England v Australia: The Limits to a Rugby Dream

November 7, 2009

Jonny Wilkinson

England versus Australia at Twickenham promised to be a long-awaited dream, the return of super-hero Johnny Wilkinson. In the end it revealed both the power and the limit of dreams and visions

Listening to the match warm-up, I was struck by the power that the dream held over the English commentators. The programme began with film reminding everyone of the glorious history of JW culminating in the drop goal that won a world cup, and launched a thousand dreams of England rugby supremacy.

It was not to be. Ah, but in the lean years JW had been injured. The extent of the injuries somehow promised more for the time when he would come back. And in the true style of heroes he went to a foreign land to recover. Now he was returned. Australia had lost five out of six of their last internationals. All seemed to signal an opportunity for the dream to come true.

The dream start

In the movies, the game would start badly and England would fight back to snatch victory. In fact England had a dream start. JW oozed confidence and competence. Every touch was cheered by the crowd. Yes, the team collectively also seemed to draw confidence from somewhere. The mistakes which marred England’s performances in recent matches were near eliminated, and it was Australia who gave away penalties. And it was Wilkinson who stepped up to take his first kick and the old magic was still there. So team, crowd, and commentators were at one. This game was destined to be won.

Unnoticed signals

As a neutral observer I was less influenced by the dream. England were playing better, but there was a familiar ponderousness in attack. In contrast Australia were quicker in defence and attack.
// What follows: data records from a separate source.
First-principles data

Calculations on C adlayer on the Ru(0001) surface (1.02 nm² surface supercell) with rev-vdW-DF2 yield a mean formation energy per adsorbate (13.8 per nm², against CH4(g) and H2(g)) of 2.42 eV and a mean formation energy per adsorbate (15.7 per nm², against CH4(g) and H2(g)) of 2.65 eV.
Calculations on a single gas-phase pair of neutral Mo and Tl atoms (lowest electronic state found, head-on collision, vs. center-of-mass energy) with scalar-relativistic CCSD(T) (remark: not checked against measurements; lacks spin-orbit coupling, which matters here) yield a distance of closest approach (at 1 eV) of 2.251 Å, a distance of closest approach (at 3 eV) of 2.086 Å, a distance of closest approach (at 10 eV) of 1.829 Å, a distance of closest approach (at 30 eV) of 1.561 Å and a distance of closest approach (at 100 eV) of 1.250 Å.
With RPBE, we obtain for an ordered alloy with silicon at a site fraction x = 1/8 on the aluminum sublattice of aluminum nitride [P63mc, No. 186] (wurtzite phase, neutral Al7SiN8 cell with P3m1 symmetry, sheared on the (10-10) plane in the [-12-10] direction, all other stresses relaxed to zero) a true shear stress (at 1.4% shear strain) of 1.47 GPa, a true shear stress (at 3.5% shear strain) of 3.63 GPa, a true shear stress (at 7% shear strain) of 6.96 GPa, a true shear stress (at 10.5% shear strain) of 9.82 GPa, a true shear stress (at 14% shear strain) of 12.3 GPa and a true shear stress (at 17.5% shear strain) of 14.4 GPa.
With DFT (PBEsol), we obtain for polar o-HfO2 with 3.12% of the cations replaced by Ca and 1.56% of the O sites left vacant as compensation (film orientation (111), biaxial strain -1%, alloy model: one Hf31CaO63 SQS, domain state: single, tensor axes: 1 = long axis, 3 = P direction from the fluorite reference) (remark: not checked against measurements) an elastic constant C11 of 399 GPa, an elastic constant C22 of 389 GPa, an elastic constant C33 of 383 GPa, an elastic constant C23 of 133 GPa, an elastic constant C13 of 129 GPa and an elastic constant C12 of 162 GPa.
With RPBE//r2SCAN+rVV10, we obtain for the reaction O-SiH(NMe2)2* → O-SiH(NMeCH2)* + HNMe2 (hydrogen transfer between ligands; following O-H* + SiH(NMe2)3 → O-SiH(NMe2)2* + HNMe2; the grafted Si is bonded to one O of the surface) on amorphous SiO2 with 4.1×10¹⁴ OH/cm² (surface cell area 1.45 nm²) (remark: not checked against measurements; one patch of a glass that a learned potential made; other bonds change too) a reaction energy (to the separated products) of 2.11 eV, a reaction energy (to the adsorbed products, before desorption) of 1.47 eV and a desorption energy of the gaseous product of 0.63 eV.
With HSE06 on r2SCAN geometries, we obtain for Sn substituting for Al at an intrinsic stacking fault (ISF) on (111) in aluminum arsenide [F-43m, No. 216] (defect charge of +1) (remark: not checked against measurements) a segregation energy (on the site nearest the fault plane, negative if bound, from the side of the polar fault on which the guest's energy is lower) of 0.024 eV and a segregation energy (on the lowest site near the fault, negative if bound, from the side of the polar fault on which the guest's energy is lower) of 0.014 eV.
With ωB97M-V//r2SCAN+rVV10, we obtain for the reaction Al* + 3 F* + 3 HNMe2(g) → Al vacancy + Al(NMe2)3(g) + 3 HF(g) at a top Al atom (originally bonded to 2 O and 2 F) on amorphous Al2O3 (7.2 F nm⁻²) (surface unit cell of 1.11 nm²) (remark: r2SCAN+rVV10 missed its lab check on which materials etch; one patch of a glass that a learned potential made; the surface is metastable, as it has a lower form) an overall reaction energy per atom removed of 6.24 eV.
Calculations on off-center F on the Ta site in tantalum disilicide [P6222, No. 180] with RPBE + defect scattering theory (remark: not checked against measurements) yield a residual resistivity in the dilute limit (averaged over directions) of 77.1 μΩ cm per at.%.
With r2SCAN+SOC, we obtain for AlTaNi2 [Fm-3m, No. 225] (relaxed using the r2SCAN functional) (remark: the lattice has imaginary phonons at 295 K in one or more functionals) a product ρλ of resistivity and mean free path (constant mean free path) of 12.0 ×10⁻¹⁶ Ω m².
Calculations on GaN in the sodium chloride structure with Be occupying 8.33% of the cation positions and O occupying 8.33% of the anion positions (fully relaxed, single Ga44Be4N44O4 SQS) with r2SCAN+rVV10 (remark: this method missed its lab check) yield an energy relative to the wurtzite phase of 833.0 meV per formula unit.
Calculations on a single gas-phase pair of neutral Li and Ca atoms (zero of energy at infinitely separated atoms, lowest electronic state obtained) with scalar-relativistic PBE0 (remark: not checked against measurements) yield an interaction energy (0.07 Å apart) of 7771.2 eV, an interaction energy (0.1 Å apart) of 4623.5 eV, an interaction energy (0.125 Å apart) of 3267.8 eV, an interaction energy (0.15 Å apart) of 2433.7 eV, an interaction energy (0.2 Å apart) of 1493.4 eV and an interaction energy (0.25 Å apart) of 984.5 eV.
Calculations on a Be substitutional (Be_C) in carbon [Fd-3m, No. 227] (q = -2, without phonon-carrier scattering) with r2SCAN + T-matrix and Boltzmann transport (remark: this method missed its lab check on dopants that give free carriers) yield a lattice thermal conductivity at 300 K (1e17 defects/cm³) of 2340 W/(m K), a lattice thermal conductivity at 300 K (1e18 defects/cm³) of 2310 W/(m K), a lattice thermal conductivity at 300 K (1e19 defects/cm³) of 2090 W/(m K), a lattice thermal conductivity at 300 K (1e20 defects/cm³) of 1340 W/(m K) and a lattice thermal conductivity at 300 K (1e21 defects/cm³) of 602 W/(m K).
Calculations on migration of the Ir vacancy in iridium (path: a nearest-neighbour hop) with DFT (PBEsol) yield a migration barrier of 2.78 eV.
Calculations on an O atom (bonded to 2 Ga and 1 Zn; 3.24 Å from the defect) at an O vacancy (charge +2; the missing O was bonded to 2 Ga and 1 Zn; nearest metals Zn at 1.9 Å, Ga at 2.2 Å, Zn at 2.5 Å, Zn at 2.6 Å and Ga at 2.9 Å) in amorphous multicomponent oxide with In, Ga and Zn cations in a mole ratio of 1:1:2 with DFT (r2SCAN) (remark: not checked against measurements; a learned potential made the glass; includes a lasting rearrangement of the glass; without the cell's charged background, about 0.2 eV higher per unit of positive charge; with the core hole its sign may differ) yield an initial-state O 1s binding-energy shift (relative to its element's mean in the defect-free film) of 0.07 eV and an initial-state O 1s binding-energy shift (relative to the same atom without the defect) of 0.31 eV.
Calculations on cubic Laves phase Os2La (relaxed using the r2SCAN functional) with hybrid DFT (HSE06) yield a ballistic conductance per area (across the (001) plane) of 0.631 ×10¹⁵ S/m², a ballistic conductance per area (across the (110) plane) of 0.638 ×10¹⁵ S/m² and a ballistic conductance per area (across the (111) plane) of 0.649 ×10¹⁵ S/m².
Calculations on an O atom (bonded to 1 In and 3 Zn; 3.36 Å from the defect) at interstitial H (charge -1; as H on metal; nearest metals Zn at 1.6 Å, Zn at 1.8 Å, Zn at 2.3 Å, Zn at 3.1 Å and In at 3.3 Å) in amorphous indium-zinc oxide (1:2 In:Zn) with DFT (r2SCAN) (remark: not checked against measurements; a learned potential made the glass; usually not the lowest form at this charge; includes a lasting rearrangement of the glass; without the cell's charged background, about 0.2 eV higher per unit of positive charge; with the core hole its sign may differ) yield an initial-state O 1s binding-energy shift (relative to its element's mean in the defect-free film) of -0.06 eV and an initial-state O 1s binding-energy shift (relative to the same atom without the defect) of -0.08 eV.
With HSE06 ΔSCF, we obtain for a Si atom (bonded to 4 O at 1.60 to 1.63 Å; 2.4 Å into the amorphous SiO2 from the SiO2/HfO2 interface nearest the channel's upper face) in a stack of HfO2/SiO2/Si(001) stack with Al doping in the dielectric (remark: atoms' shifts narrowly missed their lab check; one small model of the interface; the frozen core made Si's shifts 12% too large in test molecules; includes this model's interface dipole) a core-level Si 2p binding-energy shift (relative to the mean line inside the Si) of 3.50 eV.
Calculations on LaIrIn5 [P4/mmm] (r2SCAN structure) with hybrid DFT (HSE06) yield a mean Fermi velocity of 9.40 ×10⁵ m/s.
Calculations on gaseous CF3CO (name: trifluoroacetyl radical) with ωB97M-V//ωB97X-D3(BJ) yield an adiabatic ionization energy of 8.55 eV and an adiabatic electron affinity of 1.60 eV.
Calculations on In incorporated on the Y sublattice (In_Y) in rhombohedral yttrium oxyfluoride [R-3m, No. 166] (dopant-favourable growth limit, (Δμ_In, Δμ_Y) = (-0.02, -5.3) eV with respect to the elements) with r2SCAN with HSE06 band edges (remark: not checked against measurements) yield a formation energy with Fermi level at valence band top (charge 0) of 0.80 eV, a formation energy with Fermi level at valence band top (charge -1) of 5.87 eV, a formation energy with Fermi level at valence band top (charge -2) of 10.81 eV and a formation energy with Fermi level in mid gap of 0.80 eV.
With DFT (r2SCAN), we obtain for an In atom (neighbours O at 2.07, 2.07, 2.16, 2.29 and 2.29 Å; nearest metal Ga at 3.01 Å; 2.13 Å from the defect) at an O vacancy (charge +1; the missing O was bonded to 2 In and 1 Ga; nearest metals Ga at 1.8 Å, In at 2.1 Å, In at 2.7 Å, In at 2.9 Å and In at 3.7 Å) in amorphous In-Ga oxide (In:Ga = 3:1) (remark: a learned potential made the glass; this form is never the stable one in HSE06) a net s spin on the atom (in its PAW sphere) of 0.011 electrons, a net p spin on the atom (in its PAW sphere) of 0.016 electrons and a net d spin on the atom (in its PAW sphere) of 0.013 electrons.
Calculations on a (001) superlattice of rutile TiO2 and GeO2 (2 and 2 cation planes in turn, stress-free) with HSE06 on r2SCAN+rVV10 geometries (remark: not checked against measurements) yield an energy relative to 0.5 rutile TiO2 + 0.5 rutile GeO2 of 124.7 meV per formula unit.
Calculations on an O atom (bonded to C and Hf; one of 4 alike) of gaseous tetraisopropoxohafnium (Hf(OiPr)4) (gas phase, single molecule) with r2SCAN ΔSCF on r2SCAN+rVV10 geometries (remark: its lab check passed, but lacked some of these elements) yield a core-level O 1s binding energy (from the vacuum level, calibrated to one measured line) of 536.40 eV, a core-level O 1s binding-energy shift (relative to O bonded to 2 H in gaseous H2O) of -3.50 eV, an initial-state part of the O 1s shift (relative to O bonded to 2 H in gaseous H2O) of -0.90 eV and a final-state (screening) part of the O 1s shift (relative to O bonded to 2 H in gaseous H2O) of -2.60 eV.
With r2SCAN+rVV10, we obtain for atomic O adsorbed on hydroxylated β-Ga2O3(010), with 5.8 terminal OH and 5.8 bridging OH per nm² (coverage of 0.73 × 10¹⁴ cm⁻²) (remark: at best metastable, as a reacted form is lower in r2SCAN+rVV10; a bond of the surface opens) a deformation energy of the surface of 3.39 eV, an interaction energy of the deformed adsorbate and surface of -5.13 eV, a nonlocal dispersion term of the adsorption energy of -0.11 eV, a zero-point energy change on adsorption of 0.10 eV and a highest harmonic wavenumber of the adsorbate of 906 cm-1.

With PET-OMat-S (machine-learned potential), we obtain for Mg3Cd2Zn3O8 (Cm) an average volume per atom of 13 Å³ per atom.

With PBEsol, we obtain for NbRh (Pmma) a density of states within about 0.4 eV of the Fermi energy of 0.886 states/eV per atom.

With HSEsol, we obtain for NdPd2Sn2 (I4/mmm) (uniaxial ε_[100] = -3%, ε⊥ = 0) a largest single-site spin moment (m_max) of 3.085 Bohr magnetons.

Calculations on AlNbO4 (P21212) with r2SCAN yield an electron effective mass of 1.33 m₀.

With MACE-MPA-0 (machine-learned potential), we obtain for LaCeCu2Ge2 (P-6m2) a lowest zone-center optical phonon frequency (negative if imaginary) of 45.16 cm⁻¹.

With r2SCAN, we obtain for NbAu2Co (P4/mmm) (on the lattice of NbIr2Co) a density of states within about 0.2 eV of the Fermi energy of 0.989 states/eV per atom, an average Fermi velocity of 2.812 10⁵ m/s, a degree of spin polarisation around EF of 51.85 % and a largest single-site spin moment (m_max) of 1.689 Bohr magnetons.

With EAM (force field), we obtain for MoPt3 (P63/mmc) an average volume per atom of 16 Å³ per atom.

With PBEsol, we obtain for ordered Ga0.25Sc0.75N (Imm2) a heat of formation of -1.5 eV per atom.

Calculations on Ca2MgGeN (P4/mmm) with PBEsol yield a density of states within about 0.2 eV of the Fermi energy of 0.482 states/eV per atom, a shear modulus (VRH average) of 47.38 GPa, an isotropic Young's modulus in the Voigt–Reuss–Hill (VRH) scheme of 114.5 GPa, an elastic stiffness constant C11 of 120.4 GPa, an elastic stiffness constant C12 of 17.89 GPa and an elastic stiffness constant C13 of 46.68 GPa.

With HSE06, we obtain for Ti2GaC (R3m) a density of states within about 0.2 eV of the Fermi energy of 0.211 states/eV per atom, an average Fermi velocity of 6.144 10⁵ m/s, a shear modulus (VRH average) of 122.1 GPa, an isotropic Young's modulus in the Voigt–Reuss–Hill (VRH) scheme of 289.6 GPa, an elastic stiffness constant C11 of 345.2 GPa and an elastic stiffness constant C12 of 73.87 GPa.

Calculations on WMoAs2Br2 (P3m1) (under biaxial strain of -2% in the (0001) plane) with r²SCAN+rVV10 yield an average volume per atom of 20 Å³ per atom.

Calculations on AuBe5-type UNi5 (under biaxial strain of +4.5% in the (111) plane) with PBEsol yield a lowest zone-center optical phonon frequency (negative if imaginary) of 65.10 cm⁻¹.

Calculations on Ge4SSe2Te (Pm) with LDA yield a hole effective mass (harmonic mean over directions) of 0.317 m₀.

Calculations on Pd5SnPb (P4/mmm) (under uniaxial strain of -0.5% in the [001] direction) with r2SCAN yield a density of states within about 0.2 eV of the Fermi energy of 0.248 states/eV per atom, a strain energy of 0.115 meV per atom and a stress along the uniaxial loading direction (positive for tension) of -0.411 GPa.

With PBEsol, we obtain for Sc5Ga3 (P4/mmm) a density of states within about 0.2 eV of the Fermi energy of 0.824 states/eV per atom.

Calculations on Mn3FeAl4 (P4/mmm) (-4.5% uniaxial strain along [001], other dimensions held) with PBEsol yield a mean distance to the closest neighbouring atom of 2.460 Å, a shortest Fe nearest-neighbour distance of 2.409 Å and a maximum first-shell bond length around iron of 2.409 Å.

Simulation summary

At the r2SCAN+rVV10 level, K4Na4Tl3InAl4F24 in P-42m shows a theoretical band gap of 4.37 eV.
At the HSE06 level, SrBaSiS$_4$ in Pnma shows a theoretical band gap of 3.94 eV.
According to HSE06+D3, Mo$_2$NbO$_8$F in P2$_1$/m has a theoretical band gap of 3.72 eV.
According to G0W0 with spin-orbit coupling, Ca$_2$Na$_2$SiTe in R-3m has a theoretical band gap of 1.73 eV.
At the HSE06 level, GaNiTa in Cmcm shows a theoretical band gap of 0.00 eV.
According to GW (G0W0 from r2SCAN), BeAl2O4 in Fd-3m (start: r²SCAN) has a theoretical band gap of 10.24 eV. Measurements on BeAl2O4 (chrysoberyl, Pnma) find a band gap of 9.0 eV (single crystal).
At the HSE06 level, BiO$_4$N in Pcca shows a theoretical band gap of 4.12 eV.
At the HSE06 level, Bi$_2$S$_3$ in R-3m shows a theoretical band gap of 1.28 eV. As measured, Bi2S3 (orthorhombic, Pnma) has a band gap of 1.3 eV.
According to HSE06, Na$_3$Ge$_3$TaSi$_2$O$_{14}$ in P321 has a theoretical band gap of 4.70 eV.
At the HSE06 level, Zr$_5$O$_6$S$_4$ in I4/mmm shows a theoretical band gap of 1.89 eV.
At the HSE06 level, AlLiS$_2$ in P-4m2 shows a theoretical band gap of 4.31 eV.
At the HSE06 level, ordered In$_{0.75}$Ga$_{0.25}$N in P6$_3$mc shows a theoretical band gap of 1.14 eV.
According to r2SCAN, YNa$_3$Br$_6$ in P2$_1$/c has a theoretical band gap of 4.81 eV.
At the rev-vdW-DF2 level, Sc$_4$BiSe$_3$ in P4/nmm shows a theoretical band gap of 0.00 eV.
At the r2SCAN+rVV10 level, BaIrSb2 in Cmcm shows a theoretical band gap of 0.00 eV.
According to G0W0 with spin-orbit coupling, CdTe$_2$ in Pa-3 has a theoretical band gap of 1.05 eV. Measurements on CdTe2 (Pa-3) find a band gap of 1.08 eV (film, indirect gap).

At the DFT-r2SCAN level, an O atom (bonded to 2 In and 2 Ga; to 2 In, 1 Ga and 1 Zn without the defect; 3.61 Å from the defect) at interstitial H (charge -1; as H on metal; nearest metals Zn at 1.7 Å, In at 1.8 Å, Zn at 2.9 Å, Ga at 3.2 Å and In at 3.4 Å) in amorphous InGaZnO<sub>4</sub> quenched at 270 K/ps (remark: not checked against measurements; a learned potential made the glass; usually not the lowest form at this charge; includes a lasting rearrangement of the glass; without the cell's charged background, about 0.2 eV higher per unit of positive charge; with the core hole its sign may differ) shows an O 1s binding energy shift without final-state effects, relative to the O average in the defect-free film of -0.17 eV and an initial-state ΔBE(O 1s) vs. the same atom without the defect of -0.52 eV.
At the r²SCAN+rVV10 level, HI adsorbed on hydroxylated m-ZrO<sub>2</sub>(-111), 4.5 bridging OH nm⁻² (molecular adsorption, coverage 0.75 nm⁻²) (remark: at best metastable, as a reacted form is lower in r2SCAN+rVV10) shows a sum of the net atomic Bader charges over the adsorbate of 0.03 e and an adsorption-induced vacuum level shift of -0.17 eV.
At the rev-vdW-DF2 level, the reaction Mo(cyclo[C(CH2)CHCHCHCHCH])* → Mo* + cyclo[C(CH2)CHCHCHCHCH]* on Mo(110) shows a d<sub>TS</sub>(Mo-C), breaking bond of 2.97 Å, a rigid-slab imaginary frequency at the first-order saddle point, given as a positive number of 78 1/cm, a net adsorbate charge at the transition state from Bader analysis of -1.40 e and a ZPE correction to E<sub>a</sub>,fwd of -0.01 eV.
At the HSE06-D3//r²SCAN+rVV10 level, AlCl3 adsorbate on Si–H-functionalized α-cristobalite SiO2(101) (Si–H: 4.9 nm⁻²) (molecular adsorption, coverage 0.61 nm⁻²) (remark: not checked against measurements) shows an adsorption energy using one-half the total energy of free Al<sub>2</sub>Cl<sub>6</sub> as the zero of -0.36 eV.
According to r²SCAN+rVV10//rev-vdW-DF2, the reaction TaCp(CO)4* → TaCp(CO)3* + CO* on Al-terminated Al3Ta(110) (remark: this method puts whole depositions too far uphill) has a ΔE<sub>rxn</sub> (species adsorbed separately) of -1.11 eV.
According to ωB97X-D3(BJ), the gas-phase silylation Al(CH3CH(CH3)O)(CH3)2 + SiH4 → Al(CH3CH(CH3)O)(SiH3)(CH3) + CH4 has a ΔS<sub>r</sub>(T = 298 K, P = 1 bar) of -13.4 J/(mol K) and a vibrational zero-point term in Δ<sub>r</sub>H of 7.6 kJ mol⁻¹.
At the ωB97M-V/SMD//B3LYP-D4 level, the aqueous cleavage of the Si-O bond of Si(OSiH3)2(OH)-OSiH3 (a cluster model of SiO2) by HF with H3PO4 (3 further explicit waters, etchant at 1 mol/L, its parts already together, associative path) (remark: this method missed its lab check) shows a gas-phase ΔE<sub>el</sub> part of the activation Gibbs energy at 25 °C of -67.7 kJ mol⁻¹, a ΔΔG‡_solv (continuum model, 25 °C) of 50.1 kJ mol⁻¹, a contribution of the zero-point energy change to the free energy of activation at 25 °C of 14.4 kJ mol⁻¹, a thermal enthalpy part of the Gibbs energy barrier at 25 °C of -4.5 kJ mol⁻¹ and an entropic component of the activation free energy (−TΔS, 25 °C) of 69.0 kJ mol⁻¹.
At the ωB97X-D3(BJ) level, gaseous ZnEt2(AsH3)⁻ (doublet, anion of: (arsine)diethylzinc) (remark: the ion is at best metastable) shows a zero-point energy correction of 3.981 eV.
According to DFT (LDA), Be and Ti co-doped wurtzite AlN (25% and 25% of cation sites, respectively) (stress-free, Al<sub>24</sub>Be<sub>12</sub>Ti<sub>12</sub>N<sub>48</sub> SQS supercell, one configuration, monodomain) (remark: not checked against measurements; linear only in small strains) has a piezoelectric tensor component e<sub>33</sub> of 3.58 C/m², a piezoelectric tensor component e<sub>31</sub> of -0.48 C/m², a piezoelectric tensor component e<sub>15</sub> of -0.06 C/m² and an effective piezoelectric stress coefficient e<sub>31</sub>,f of a clamped film of -3.00 C/m².
At the ωB97M-V//ωB97X-D3(BJ) level, the gas-phase formation of OH⁺ from Te(OH)⁺ by elimination of atomic Te (remark: not checked against measurements) shows a dissociation energy (T = 0 K) of 6.97 eV.
At the HSE06 ΔSCF on r²SCAN+rVV10 geometries level, an O atom (in C9H21O3Ti; bonded to C and Ti; accepting an H bond from O; one of 3 alike) of the adsorbed product of the step O-H* + Ti(OiPr)4 → O-Ti(OiPr)3* + iPrOH on hydroxylated α-Al<sub>2</sub>O<sub>3</sub> (0001) facet with bridge-bonded OH at a surface concentration of 15.3/nm² (surface coverage 0.73 nm⁻²) (remark: not checked against measurements; the product may have lower forms) shows a core-level O 1s binding-energy shift (relative to O bonded to C and Ti in gaseous Ti(OiPr)4) of -1.69 eV.
According to DFT-PBEsol, decohesion at a (0001) layer of indium atoms substituting for cobalt in cobalt (Co) [P6<sub>3</sub>/mmc, no. 194] (indium sheet concentration 4.78/nm², equivalent to 1 in every 4 primitive planar cells, neutral supercell, split at an interlayer distance of 1.98 Å) has an energy per unit area to pull the two half-crystals rigidly apart by 2.2 Å of 3.903 J/m² and a decohesion energy for complete rigid separation of 4.180 J/m².
At the r²SCAN+rVV10 level, a pseudomorphic Nb film on the bare TiC(100) surface (1 ML thick) shows a work function (WF) of 4.18 eV, a nearest-neighbor distance from the first layer to substrate C of 2.05 Å, a QTAIM (Bader) charge per atom of the first layer of 0.28 e, a magnitude of the Hirshfeld spin moment per top-layer atom of 0.71 Bohr magnetons and a d-band center of the top layer relative to the Fermi level of 0.84 eV.
At the r²SCAN+rVV10 level, HF-adsorbed a-HfO<sub>2</sub> (10.0 HF/nm², initially bare surface) (in-plane supercell area: 1.20 nm2) (remark: a rebuilt layer, which a real surface needn't reach; one patch of a glass that a learned potential made) shows a pre-modification mean Bader charge of surface O that becomes bonded to 1 added H of -1.32 e, a mean Bader charge of surface O bonded to 1 added H, after modification of -1.29 e, an average initial length of the O–Hf back bonds left unbroken by the modification, for surface O atoms that bond to 1 added H of 2.081 Å and a final mean length of surviving O–Hf back bonds at surface O coordinated by 1 added H of 2.188 Å.
At the r²SCAN + T-matrix and Boltzmann transport level, a Te substitutional in silicon (Si) (charge state +1, 1 unpaired electron, free-carrier scattering neglected) (remark: this method missed its lab check on dopants that give free carriers; leaves out scattering by the defect's spin or reorientation; sensitive to a small gap between the defect's levels) shows a critical defect density n<sub>c</sub> for a 10% loss of lattice thermal conductivity (LTC) at 300 K of 2.2e+18 per cm³ and a critical defect density n<sub>c</sub> for a 50% loss of lattice thermal conductivity (LTC) at 300 K of 4.6e+19 per cm³.
At the DFT-r2SCAN level, wurtzite GaN alloyed with Sc at 41.7% of the cation sites ((0001)-oriented film at +2% biaxial strain, single Ga<sub>28</sub>Sc<sub>20</sub>N<sub>48</sub> special quasirandom structure) (remark: not checked against measurements) shows an a lattice parameter of 3.404 Å and a cell length c of 5.065 Å.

Only those unexpected mistakes were keeping England in the game. Meanwhile the commentators continued to be on Wilco watch. And he was playing well. England held on to their lead (all penalties). But Australia cut through for the only try, and created and spilled more chances.

Into the second half and Australia seemed more and more likely to score tries, England less likely. When Australia were still behind I noted ‘Final score: Aust by at least 4 points’. Thirty seconds later another incisive break and it was 18-9 a scoreline which Australia defended rather comfortably.

Leadership lessons?

The iinfluence processes of a charismatic leader remains a bit of a mystery. Current theories suggest a symbolic process through which a social group simplifies reality into a belief system. That is part of what is also called sense-making. The result can help the group overcome fears and anxieties. The cost is that of holding unrealistic beliefs of the leader’s capabilities to be a saviour.

I rather think JW had a positive effect on team performance which lasted through the game. England did not wilt. They did not lapse into recent error-prone ways. Individuals played to their potential. It just wasn’t quite good enough. The dream helped. But there was a limit beyond which the dream could not survive.